Recently two geniuses walked into my eyesight through R685 (Dr. Bonk introduced them in the class). Both of them amazed me with their exciting innovations with new technologies. I would like to call them MAGICIANS, because of their astonishing creativity and bold imagination. I couldn’t believe my eyes when I first saw their high-tech presentations.
The first magician is Craig Kapp, a professor as well as a researcher in the fields of computer science and digital Technology. Currently, he is working on applying Augment Reality into educational settings to facilitate teaching and learning. The topic of his presentation in R685 was Visualizing the Future: How Augmented Reality can empower faculty, inspire students and bring ideas to life in the classroom. Thanks to his presentation, I was in my first time being clearly acknowledged what Augmented Reality is and what value it may bring into education. Augmented Reality plays magic to visuals. Shown with a specifically made card or on a special tablet through a web camera, images on a piece of paper or in a book suddenly become “ALIVE”. They stand up, turning into 3D visuals (more exactly, 3D objects). Imaging how amazing it could be when chemical symbols in your chemistry textbook become 3D models, Jack’s beanstalk growing up directly from the story book or little red riding hood running on pages! I think the great value that Craig’s innovation in education is that it will make learning more engaging, release students’ cognitive load of understanding complexities, encourage imagination and inspire creation.
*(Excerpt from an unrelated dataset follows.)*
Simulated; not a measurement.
{"formula": "Sr3Au2In", "space_group": "P4/mmm", "property": "optical response and colour of a metal", "method": {"name": "r²SCAN", "program": "dft", "known_error": "In our tests on 21 metals, its reflectance near 633 nm missed the measured one by 4 percentage points in the median, but by 19 to 28 in copper, TiN and AuAl₂, and in an earlier test by 38 in VN."}, "notes": ["The spectrum is that of independent particles, without local fields or spin–orbit coupling. The free electrons' damping isn't calculated, but taken as 0.1 eV. The transitions between bands are smeared by 0.1 eV, and their lifetimes, which would smooth peaks and dips, are left out.", "A reflectance is a flat surface's at normal incidence, and the colour is that of its mirror reflection in daylight. They and ε are means over polarisations. The film is free-standing and has that mean ε, and the sunlight is AM1.5G. The sphere is far smaller than the wavelength, and a value for a range is a mean over photon energy. The dip is the lowest clear local minimum from 390 to 750 nm, and its place is only rough.", "r²SCAN puts the filled d bands of Au too high, so any transitions from them begin too low, in a true metal by some tenths of an eV.", "The lowest plasmon is taken as the first energy at which ε₁ rises through zero with an ε₂ under 2, or under 5 if that zero is sharp. The strongest peak of energy loss can lie far higher. Over 8 eV ε₁ often grazes zero, so the plasmon can be many eV wide, and another zero could have counted. Its energy hasn't been tested against measurement."], "values": {"unscreened_plasma_energy_of_free_electrons_eV": 4.78, "least_unscreened_plasma_energy_over_polarisations_eV": 3.8, "polarisation_of_plasmon_and_onset": "across c", "lowest_plasmon_eV": 9.9, "interband_onset_eV": null, "reflectance_percent": {"450 nm": 37, "550 nm": 51, "633 nm": 62, "650 nm": 62}, "permittivity_at_633_nm": {"ε1": -6.8, "ε2": 7.0}, "dip_in_reflectance": {"wavelength_nm": 440, "reflectance_percent": 35}, "interband_ε2": {"0.5 eV": 50, "0.75 eV": 36, "1 eV": 18, "1.25 eV": 15, "1.5 eV": 9.3, "2 eV": 6.4, "3 eV": 7.5, "5 eV": 4.0}, "plasmonic_quality_−ε1/ε2_at_633_nm": 0.97, "colour_CIELAB": {"L*": 77, "a*": 4, "b*": 16, "C*": 16}, "sunlight_absorbed_by_an_opaque_piece_percent": 35, "daylight_through_a_10_nm_film_percent": 54, "width_of_hyperbolic_range_eV": 0.0, "absorption_of_a_small_sphere_in_water_um2_per_um3": {"400 to 700 nm": 38, "700 to 1350 nm": 7.1}, "mean_interband_ε2_from_800_to_2500_nm": 24}, "structure": {"cell": {"a": 3.815, "c": 12.142}, "sites": [["Sr", "1a", 0, 0, 0], ["Sr", "2g", 0, 0, 0.3152], ["Au", "2h", 0.5, 0.5, 0.1588], ["In", "1d", 0.5, 0.5, 0.5]], "relaxed_in": "r²SCAN", "starting_structure": "a calculated one from the Alexandria database"}, "ground_state": {"method": "r²SCAN", "program": "dft", "energy_above_hull_meV_per_atom": 54, "magnetic_order": "none"}, "notes_on_the_results": {"notes": ["The free electrons' plasma energy is 4.78 eV (5.2 across c and 3.8 along c). The plasmon is given for light polarised across c, where the crystal conducts best. That polarisation's ε₁ first rises through zero at 2.58 eV, but with an ε₂ of 5.5 that is too damped to count as a plasmon. The lowest zero that is sharp, or has little loss, is the plasmon at 9.90 eV.", "Up to 8 eV, the mean ε₂ of the transitions between bands has a local peak of 7.8 at 3.1 eV. For light polarised across c, the ε₂ of the transitions between bands is already over 1 at 0.3 eV, the lowest energy that is looked at, so no onset is given. A clear window, in which it stays under 1 just above the plasmon, is looked for only where the plasmon lies under 5 eV.", "At 633 nm, by axis, ε is −5.0 + 6.3i across c and −10 + 8.4i along c. Depending on the polarisation, it reflects 57% across c and 71% along c, a contrast of 13 points by the unrounded values.", "Between 0.5 and 5 eV, a small sphere of it in water absorbs with its most prominent peak at 4.32 eV, where its cross-section for each volume is 76 μm² per μm³ and ε is −1.1 + 3.5i for the polarisation that absorbs most. The sphere's plasmon needs ε₁ near −3.5 and a small ε₂.", "From 3.73 eV to 4.57 eV, ε₁ is negative for one polarisation and positive for another, and that is the widest of several such stretches. But to count as hyperbolic it has to be larger in size than ε₂ in both, and no such range is 0.05 eV wide. Within that stretch it comes nearest at 3.88 eV, where ε is −1.6 + 4.5i across c and 1.1 + 3.1i along c."]}, "run_times": {"this_property": ["r²SCAN single point with independent-particle optics (6 atoms, 324 k-points, 162-point k-mesh for the optics, 107 bands, k·p interpolation between the k-points): 60 s on 4 vCPUs (AMD EPYC)."]}}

The other magician is Pranav Mistry, an Indian computer science majored graduate student from MIT. His magic is SixSense. This technology embeds computer functions into human bodies: with carrying a small camera and some other necessary computer components, our fingers could work as a mouse and our palms could be used as a keyboard and a screen. SixSense exerts the great potential of mobile learning and breaks down the barrier of accessing information without appropriate devices. Since SixSense can turn our bodies into a mobile device which has comprehensive functions, we will not need any extra devices anymore, such as expensive Apple productions.
Although Augmented Reality and SixSense technology are under two different topics in R685, I put them together in this posting because Craig and Pranav have great similarities in terms of creativity and enthusiasm of applying new technologies in learning; in addition, I imagine what will happen if we combine these two magic together: the convenience and fun of leaning will be everywhere! Students will be able to watch free 3D movies all on their palms; science teachers may never need to purchase geometry and chemical models for their classes; students majored in fashion design, engineering design and architecture could exam their designs from 360 angles anytime from they start drawing the design sketches.